For instance, protrusions 230 and fins 232 of nose cone 220 are conveniently
formed
using a molding process whereas such features may be relatively difficult to
form using
a machining process.
[0047] As described above, downhole plug 100 is pumped downhole though
wellbore 4
along with the other components of tool string 20. As tool string 20 is pumped
through
wellbore 4, the position of tool string 20 in wellbore 4 is monitored at the
surface via
signals generated from CCL 26 and transmitted to the surface using wireline
22. Once
tool string 20 is disposed in a desired location in wellbore 4, one or more of
perforating
guns 30 may be fired to perforate casing 12 at the desired location and
setting tool 36
may be fired or actuated to actuate downhole plug 100 from the run-in position
shown in
Figure 8 to the set position shown in Figure 13.
[0048] Particularly, setting tool 36 includes an inner member or mandrel (not
shown)
that moves axially relative to an outer member or housing of setting tool 36
upon the
actuation of tool 36. The mandrel of setting tool 36 is coupled to mandrel 102
of
downhole plug 100 such that the movement of the mandrel of setting tool 36
pulls
mandrel 102 uphole (e.g., towards setting tool 36). Additionally, the outer
member of
setting tool 36 contacts engagement surface 130A of engagement disk 130 to
prevent
disk 130, clamping members 160, 180, packer 170, and slip assembly 200 from
travelling in concert with mandrel 102, thereby providing relative axial
movement
between mandrel 102 and disk 130, clamping members 160, 180, packer 170, and
slip
assembly 200.

- [What to produce]: List every part that, according to the downhole plug text, is prevented from travelling in concert with mandrel 102. Include the reference numbers.

- [Data to examine]:
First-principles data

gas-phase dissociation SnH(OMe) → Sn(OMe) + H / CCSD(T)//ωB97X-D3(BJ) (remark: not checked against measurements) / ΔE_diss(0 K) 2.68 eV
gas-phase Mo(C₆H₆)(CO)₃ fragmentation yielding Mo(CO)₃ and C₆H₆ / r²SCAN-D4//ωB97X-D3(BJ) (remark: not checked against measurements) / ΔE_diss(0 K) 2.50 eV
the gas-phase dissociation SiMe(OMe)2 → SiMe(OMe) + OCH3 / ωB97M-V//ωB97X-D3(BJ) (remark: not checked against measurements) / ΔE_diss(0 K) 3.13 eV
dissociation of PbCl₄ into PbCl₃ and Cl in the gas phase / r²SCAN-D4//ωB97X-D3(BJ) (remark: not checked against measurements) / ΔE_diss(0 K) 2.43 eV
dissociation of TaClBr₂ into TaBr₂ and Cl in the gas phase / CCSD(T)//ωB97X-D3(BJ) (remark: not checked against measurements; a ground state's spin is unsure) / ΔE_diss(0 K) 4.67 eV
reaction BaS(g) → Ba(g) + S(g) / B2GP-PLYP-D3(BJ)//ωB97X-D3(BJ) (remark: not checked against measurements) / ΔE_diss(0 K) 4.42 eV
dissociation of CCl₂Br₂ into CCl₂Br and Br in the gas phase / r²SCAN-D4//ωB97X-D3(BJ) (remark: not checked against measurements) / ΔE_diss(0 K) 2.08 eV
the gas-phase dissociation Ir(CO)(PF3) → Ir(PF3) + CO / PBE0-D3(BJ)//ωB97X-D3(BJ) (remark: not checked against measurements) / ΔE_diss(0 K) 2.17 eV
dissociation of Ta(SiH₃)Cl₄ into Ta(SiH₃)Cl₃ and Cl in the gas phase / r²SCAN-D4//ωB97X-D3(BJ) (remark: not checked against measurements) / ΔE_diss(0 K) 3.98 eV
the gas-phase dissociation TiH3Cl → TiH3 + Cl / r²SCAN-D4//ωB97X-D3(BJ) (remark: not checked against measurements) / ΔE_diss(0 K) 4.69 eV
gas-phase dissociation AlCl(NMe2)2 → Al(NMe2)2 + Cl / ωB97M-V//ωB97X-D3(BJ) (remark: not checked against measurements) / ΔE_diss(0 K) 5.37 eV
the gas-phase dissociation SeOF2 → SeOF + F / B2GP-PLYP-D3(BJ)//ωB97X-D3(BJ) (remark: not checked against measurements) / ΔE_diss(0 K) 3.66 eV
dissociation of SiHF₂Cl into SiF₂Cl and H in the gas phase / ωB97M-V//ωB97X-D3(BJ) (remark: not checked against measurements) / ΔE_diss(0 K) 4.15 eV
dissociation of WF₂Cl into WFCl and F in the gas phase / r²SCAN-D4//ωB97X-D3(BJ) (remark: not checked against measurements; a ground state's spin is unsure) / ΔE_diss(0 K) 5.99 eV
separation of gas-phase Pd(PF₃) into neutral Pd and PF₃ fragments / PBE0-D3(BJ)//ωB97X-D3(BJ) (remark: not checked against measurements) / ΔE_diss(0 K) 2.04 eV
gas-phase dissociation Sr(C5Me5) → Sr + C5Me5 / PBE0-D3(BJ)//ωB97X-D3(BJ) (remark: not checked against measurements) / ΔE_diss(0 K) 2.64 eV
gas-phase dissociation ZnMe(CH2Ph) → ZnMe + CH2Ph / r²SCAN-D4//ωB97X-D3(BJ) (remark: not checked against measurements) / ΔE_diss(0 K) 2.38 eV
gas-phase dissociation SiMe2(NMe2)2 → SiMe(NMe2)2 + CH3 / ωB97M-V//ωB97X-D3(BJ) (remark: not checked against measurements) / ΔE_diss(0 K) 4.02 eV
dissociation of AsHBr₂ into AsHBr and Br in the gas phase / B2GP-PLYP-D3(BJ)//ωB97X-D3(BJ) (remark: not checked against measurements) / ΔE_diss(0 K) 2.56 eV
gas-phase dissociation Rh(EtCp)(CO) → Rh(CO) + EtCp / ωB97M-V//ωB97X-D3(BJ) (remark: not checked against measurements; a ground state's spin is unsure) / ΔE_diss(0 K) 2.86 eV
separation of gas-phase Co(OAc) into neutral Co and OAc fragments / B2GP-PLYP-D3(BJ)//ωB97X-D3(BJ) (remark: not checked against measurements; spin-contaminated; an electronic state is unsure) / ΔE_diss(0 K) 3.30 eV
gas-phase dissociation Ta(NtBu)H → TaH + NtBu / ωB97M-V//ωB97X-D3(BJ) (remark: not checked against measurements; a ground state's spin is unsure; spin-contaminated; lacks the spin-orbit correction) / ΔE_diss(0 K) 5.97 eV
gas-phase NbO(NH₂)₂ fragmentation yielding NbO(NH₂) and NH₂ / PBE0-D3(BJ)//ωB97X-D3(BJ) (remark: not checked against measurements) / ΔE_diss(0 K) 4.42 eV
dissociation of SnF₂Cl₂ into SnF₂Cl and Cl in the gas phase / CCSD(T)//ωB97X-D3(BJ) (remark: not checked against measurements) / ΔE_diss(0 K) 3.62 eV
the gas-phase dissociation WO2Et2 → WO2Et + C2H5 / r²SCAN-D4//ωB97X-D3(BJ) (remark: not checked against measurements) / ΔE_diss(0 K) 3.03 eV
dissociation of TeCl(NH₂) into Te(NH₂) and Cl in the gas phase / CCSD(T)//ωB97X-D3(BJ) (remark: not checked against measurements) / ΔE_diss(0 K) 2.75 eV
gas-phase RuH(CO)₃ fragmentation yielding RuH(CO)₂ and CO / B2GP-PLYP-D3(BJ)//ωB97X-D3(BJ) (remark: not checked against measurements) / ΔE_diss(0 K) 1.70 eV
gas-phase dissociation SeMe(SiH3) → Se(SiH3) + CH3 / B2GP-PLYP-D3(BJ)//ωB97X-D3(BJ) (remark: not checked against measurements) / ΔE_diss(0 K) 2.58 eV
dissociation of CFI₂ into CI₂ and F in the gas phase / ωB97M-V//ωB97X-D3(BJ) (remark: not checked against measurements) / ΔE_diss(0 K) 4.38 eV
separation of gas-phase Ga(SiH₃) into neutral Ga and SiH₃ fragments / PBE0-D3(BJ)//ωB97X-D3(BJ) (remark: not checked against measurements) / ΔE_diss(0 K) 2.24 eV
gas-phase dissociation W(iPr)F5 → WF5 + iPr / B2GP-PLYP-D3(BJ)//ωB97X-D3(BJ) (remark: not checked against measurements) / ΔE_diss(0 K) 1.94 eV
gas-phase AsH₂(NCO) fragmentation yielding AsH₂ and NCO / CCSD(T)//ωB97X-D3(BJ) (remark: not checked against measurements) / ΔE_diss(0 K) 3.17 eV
==
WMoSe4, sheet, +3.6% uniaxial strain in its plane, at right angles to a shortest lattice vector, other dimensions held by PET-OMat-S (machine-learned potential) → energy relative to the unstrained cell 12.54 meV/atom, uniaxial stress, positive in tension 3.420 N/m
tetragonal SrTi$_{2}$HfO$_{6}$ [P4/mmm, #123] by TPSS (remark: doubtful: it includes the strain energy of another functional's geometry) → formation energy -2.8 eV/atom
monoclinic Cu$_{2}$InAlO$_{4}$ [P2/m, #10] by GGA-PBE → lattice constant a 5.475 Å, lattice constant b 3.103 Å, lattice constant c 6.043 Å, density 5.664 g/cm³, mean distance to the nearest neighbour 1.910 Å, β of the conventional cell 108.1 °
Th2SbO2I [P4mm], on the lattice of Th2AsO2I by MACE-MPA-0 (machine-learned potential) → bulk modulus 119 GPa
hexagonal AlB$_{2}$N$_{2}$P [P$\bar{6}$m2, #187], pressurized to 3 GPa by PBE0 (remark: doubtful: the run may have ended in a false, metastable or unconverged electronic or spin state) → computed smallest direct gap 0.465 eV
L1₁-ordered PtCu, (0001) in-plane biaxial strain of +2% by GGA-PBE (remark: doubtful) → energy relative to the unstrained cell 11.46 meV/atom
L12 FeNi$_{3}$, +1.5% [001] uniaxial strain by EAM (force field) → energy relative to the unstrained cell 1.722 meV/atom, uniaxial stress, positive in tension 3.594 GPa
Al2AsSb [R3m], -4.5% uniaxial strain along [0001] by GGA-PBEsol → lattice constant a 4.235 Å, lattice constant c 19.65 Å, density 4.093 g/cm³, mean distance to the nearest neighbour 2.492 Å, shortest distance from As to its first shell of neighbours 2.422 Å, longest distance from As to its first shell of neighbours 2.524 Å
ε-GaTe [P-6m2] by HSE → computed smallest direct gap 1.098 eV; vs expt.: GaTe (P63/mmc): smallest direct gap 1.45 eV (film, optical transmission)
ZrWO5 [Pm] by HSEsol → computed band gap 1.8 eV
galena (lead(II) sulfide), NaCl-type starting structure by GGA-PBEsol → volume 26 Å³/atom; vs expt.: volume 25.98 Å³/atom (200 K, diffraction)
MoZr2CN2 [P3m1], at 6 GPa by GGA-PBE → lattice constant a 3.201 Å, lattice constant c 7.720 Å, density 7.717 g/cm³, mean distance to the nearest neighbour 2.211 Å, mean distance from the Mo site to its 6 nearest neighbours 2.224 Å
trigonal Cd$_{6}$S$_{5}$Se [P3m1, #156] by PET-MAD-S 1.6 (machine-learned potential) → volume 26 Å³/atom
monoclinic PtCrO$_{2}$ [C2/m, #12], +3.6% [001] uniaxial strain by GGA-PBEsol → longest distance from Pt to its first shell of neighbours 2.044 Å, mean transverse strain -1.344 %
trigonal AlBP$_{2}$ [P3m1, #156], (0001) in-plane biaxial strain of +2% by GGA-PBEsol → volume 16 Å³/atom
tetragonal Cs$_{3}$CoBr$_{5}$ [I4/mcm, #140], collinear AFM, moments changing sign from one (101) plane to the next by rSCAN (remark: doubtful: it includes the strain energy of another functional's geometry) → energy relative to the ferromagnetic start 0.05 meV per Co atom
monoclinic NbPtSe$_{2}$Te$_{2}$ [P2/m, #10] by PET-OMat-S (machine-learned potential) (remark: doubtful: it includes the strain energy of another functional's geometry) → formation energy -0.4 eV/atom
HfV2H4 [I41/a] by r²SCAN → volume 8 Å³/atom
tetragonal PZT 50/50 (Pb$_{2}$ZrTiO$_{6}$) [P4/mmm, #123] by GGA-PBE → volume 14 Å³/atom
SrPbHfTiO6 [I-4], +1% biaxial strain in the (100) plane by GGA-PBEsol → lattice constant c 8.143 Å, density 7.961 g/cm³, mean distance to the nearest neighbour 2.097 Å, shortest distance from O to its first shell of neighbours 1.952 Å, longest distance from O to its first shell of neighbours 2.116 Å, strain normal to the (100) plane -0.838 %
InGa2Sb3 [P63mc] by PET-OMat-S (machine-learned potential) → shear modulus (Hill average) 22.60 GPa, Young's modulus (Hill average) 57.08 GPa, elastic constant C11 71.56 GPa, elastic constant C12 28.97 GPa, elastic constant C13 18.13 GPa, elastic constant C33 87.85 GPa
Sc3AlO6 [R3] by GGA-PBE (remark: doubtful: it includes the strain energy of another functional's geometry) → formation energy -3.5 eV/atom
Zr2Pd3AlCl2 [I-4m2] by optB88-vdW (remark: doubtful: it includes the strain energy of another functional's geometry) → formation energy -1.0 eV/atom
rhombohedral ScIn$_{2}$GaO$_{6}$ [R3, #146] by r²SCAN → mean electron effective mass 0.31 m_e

- [Task output]: Disk 130; clamping members 160, 180; packer 170; slip assembly 200.